August 21, 1998

Regulators Take More Active Lloyd's Oversight Role

By Dan Lonkevich

A task force of state insurance regulators has adopted changes to Lloyd's U.S. Situs excess or surplus lines trust deed, which appears to be a rebuke to the New York insurance department and could end up being onerous to the London market, regulatory officials contend.

Jim Brown, chair of the National Association of Insurance Commissioners Surplus Lines Task Force, said the task force adopted the language at a recent meeting in New Orleans. The language will take effect on Sept. 15, the last day of the NAIC's fall meeting in New York, he noted.

Mr. Brown, who also is Louisiana's insurance commissioner, said the changes mean the New York insurance department no longer has sole authority to set the minimum amount of the trust fund, which is held for U.S. claims. Currently, the trust fund stands at around $777 million.

"New York has been protective of its oversight authority over the trust fund," Mr. Brown said. "They think they've done an excellent job. I agree and most task force members agree."

However, he said, regulators in California and Alaska believe that times have changed and that the old regulatory scheme under which authority to regulate Lloyd's was delegated to New York needs to be changed as well. He added that they argue state regulators are more sophisticated than ever before and are now well equipped to oversee Lloyd's activities in their states.

"We're willing to delegate to New York, but we want some approval or veto authority over future changes" to the trust fund's minimum amount, he said. Last December, the New York department's decision to lower the minimum amount of the trust fund to 50 percent from 100 percent of gross U.S. liabilities angered many regulators because it was done without seeking their input.

Greg Serio, New York's first deputy insurance superintendent, called the task force's action "premature at least." He said it would have been better to wait until next month's NAIC meeting in New York and let everyone have their legal staffs review the proposed changes to the trust deed.

"We had a problem with moving on matters that were not properly discussed," Mr. Serio said. "There also are some unresolved issues and legal questions."

Mr. Serio said the New York department was concerned about the task force taking such a precipitous action when there was no real crisis and Lloyd's is stable. "We don't think it was prudent," he said.

In addition, Mr. Serio asserted that the move could have a burdensome effect on Lloyd's operations in the United States.

"It creates a regulatory camel," he said. "[It creates] a bifurcated and duplicative regulatory scheme with multiple hurdles and humps."

Mr. Serio played down any dissatisfaction task force members may have had with New York's 60-year history of regulating Lloyd's, saying, "nobody complained about New York's efforts."

Finally, Mr. Serio stressed that any change made to the trust agreement ultimately is not a New York issue. "This is an issue for Lloyd's and the NAIC and the efficient operation of state regulation," he said. "And camels just don't do it."

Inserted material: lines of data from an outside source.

Compound, Symmetry, Case, Method, Remark, ΔE_sub [eV]
Ba3Ga2Si4, C2/m, "Sn substituting for Ga, 1 in 6", PBEsol, -, 0.40
Ruddlesden-Popper distrontium titanate, I4/mmm, "Co-for-Ti substitution, 1 in 5", PBEsol, -, 7.00
orthorhombic TaIrSi, Pnma, "Bi-for-Ir substitution, 1 in 8", r²SCAN+SOC, -, 7.51
hexagonal WRh3, P63/mmc, "Cd-for-Rh substitution, 1 in 18", WC, doubtful: it includes the strain energy of another functional's geometry, 1.63
monoclinic CsTi5Se8, C2/m, "Bi-for-Se substitution (site 3 of 4), 1 in 16", PBEsol, -, 2.51
HfS3, P21/m, "Nb substituting for Hf, 1 in 12", r²SCAN+D3(BJ), doubtful, 2.06
Mn5Si3-type Zr5Si3, -, "Mo-for-Zr substitution (8-fold site), 1 in 20", PBEsol, -, 0.48
monoclinic Sc6GeSe2S3, C2/m, "Zr-for-Sc substitution (site 2 of 2), 1 in 18", r²SCAN, -, 0.91
tetragonal TiMoAl4, I-4m2, "W-for-Mo substitution, 1 in 4", PBEsol, -, 0.53
orthorhombic TaPd2, Immm, "As-for-Pd substitution, 1 in 18", SevenNet-l3i5 (machine-learned potential), -, 0.23
monoclinic RuCoNi6Si8, Pm, "Ge-for-Si substitution (site 7 of 8), 1 in 16", OFR2, doubtful: it includes the strain energy of another functional's geometry, 0.51
monoclinic MgHg2Te3, Cm, "I-for-Te substitution (next to 2 Hg and 2 Mg), 1 in 18", PET-MAD-S 1.6 (machine-learned potential), -, -0.50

Jose Montemayor, a Texas associate insurance commissioner, said although the changes to the trust deed will complicate regulatory issues for Lloyd's, it is a reality of the post-reconstruction-and-renewal world for Lloyd's. He said the R&R program, which was adopted by Lloyd's to solve its spiraling pre-1993 asbestos and environmental liabilities, was a wakeup call to state regulators. He said they no longer feel comfortable delegating their responsibility to New York.

However, Mr. Montemayor said, after the task force's trip to London in the spring, many regulators have a greater comfort level with Lloyd's as well as a greater understanding of how it should be regulated in the future.

Louisiana's Mr. Brown also conceded that the task force's move wasn't necessarily good news for Lloyd's because it could escalate the turf war. In addition, he said in the future if New York adopts changes to the trust deed that the other states refuse to endorse, Lloyd's might have to sign sidebar agreements with some states.

"If New York pushes the issue, you could see states prospectively require Lloyd's to put money for future claims in a new trust fund," he said.

Mr. Brown said because the changes in the trust deed adopted by the task force don't take effect until Sept. 15, there is still some room for negotiation with New York. He characterized the unfolding negotiations as "a big chess match."

New York's Mr. Serio said the department didn't plan to take any further action on the matter.

Al Skwiertz, chief counsel for Lloyd's America in New York, said from an administrative standpoint the new language of the trust deed is troublesome for Lloyd's. He said if the language isn't amended for clarity's sake, it will make the regulatory process more cumbersome and the amendment process more complex. "Hopefully it won't be so complex that it's unworkable," he said.

Mr. Skwiertz said Lloyd's has been assured by regulators that they will be open minded about additional changes in the language to clarify how the trust deed will work in terms of future changes to the minimum amount of the trust fund as well as investments.